» Activities
a) Using the notes on "The Big Parade", please answer these questions, marking each answer with its numeral.
(i) With whom did Laurence Stallings co-write "What Price Glory"?
(ii) What is the "big parade", according to the intertitles?
(iii) For which 1980 miniseries did Carl Davis compose the score?
b) List all the people named in the notes on "The Big Parade", giving each person once.
c) In one or two sentences, explain how Stallings became able to write full-time, according to the notes on "The Big Parade".

» Text segment
Everybody Gets One: Laurence Stallings was a journalist who served with the Marines in France during World War I. After the war, Stallings co-wrote the war play “What Price Glory” with Maxwell Anderson, and the play’s Broadway success allowed Stallings to write full-time, focusing primarily on his wartime experience. Shortly afterwards director King Vidor and producer Irving Thalberg of MGM approached Stallings about the film rights to “What Price Glory”, which had already been snatched up by Fox (and made into a movie there in 1926). Undeterred, Vidor and Thalberg commissioned Stallings to write another WWI screenplay, and the result was “The Big Parade”. Side note: Some sources say that “Big Parade” is an adaptation of Stallings’ 1924 autobiography “Plumes”, but I couldn’t find any official source that could corroborate that claim.

Title Track: According to the intertitles, the “big parade” is the march of soldiers off to war. “Men! Guns! Men! Men! Guns!”

Wow, That’s Dated: Mostly all of the WWI references sprinkled throughout, including a shoutout to General John “Black Jack” Pershing, as well as about 900 verses of “You’re in the Army Now“.

Other notes

  • The print I watched had a score composed by Carl Davis, the legendary composer we lost just last year. In addition to his film scores, Davis spent much of the ’80s and ’90s writing new scores for classic silent movies, giving them the grandiose, dream-like quality we associate with classic Hollywood. He also composed the score to the 1980 miniseries “Hollywood”, perhaps the definitive retrospective of silent films.

» Given material
Computed values

DFT-PBEsol predicts that 2-MnP4 (P-1) (-1% biaxial strain in the (010) plane) has an atomic volume of 14 A^3/atom. In experiments on unstrained MnP4 (P-1), the volume is 14.61 Å³/atom (diffraction). DFT-PBEsol predicts that BaMoRuAs₂ (I4̄m2) (remark: without LO-TO splitting) has a highest phonon wavenumber at q = 0 (without LO–TO splitting) of 269 1/cm. TM gives Ag₂PbSnCl₆ (R3) (remark: doubtful: it relaxed to a cell whose proportions differ from the given one's by over 8%) a computed band gap of 3.0 eV. Hartree-Fock gives ThTeF₂ (Pmmn) (ε = -2.4% along [001], all other strain components zero) an E_strain of 5.503 meV/atom and a σ (uniaxial, tension positive) of -3.628 GPa. MACE-MPA-0 (machine-learned potential) gives MnCoPtNi (Pmmm) (remark: without LO-TO splitting) a highest phonon wavenumber at q = 0 (without LO–TO splitting) of 245 1/cm. mBEEF gives Sr2CdPbS4 (P2/m) an atomic volume of 26 A^3/atom. r2SCAN+SOC gives ZrNb2Al (P4/mmm) (remark: doubtful) an avg. Fermi velocity v_F of 3.546 10⁵ m/s. DFT-PBEsol predicts that Ga₂SeTe₂ (Cc) (-1.5% (010) biaxial strain) has a wavenumber of the lowest-lying optical phonon at the Brillouin zone centre (negative if imaginary) of 35.97 1/cm.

» Per-task answers
a)
(i) Maxwell Anderson
(ii) The march of soldiers off to war
(iii) "Hollywood"

b)
- Laurence Stallings
- Maxwell Anderson
- King Vidor
- Irving Thalberg
- General John "Black Jack" Pershing
- Carl Davis

c) The war play "What Price Glory", which Stallings co-wrote with Maxwell Anderson, was a success on Broadway, and that success allowed him to write full-time.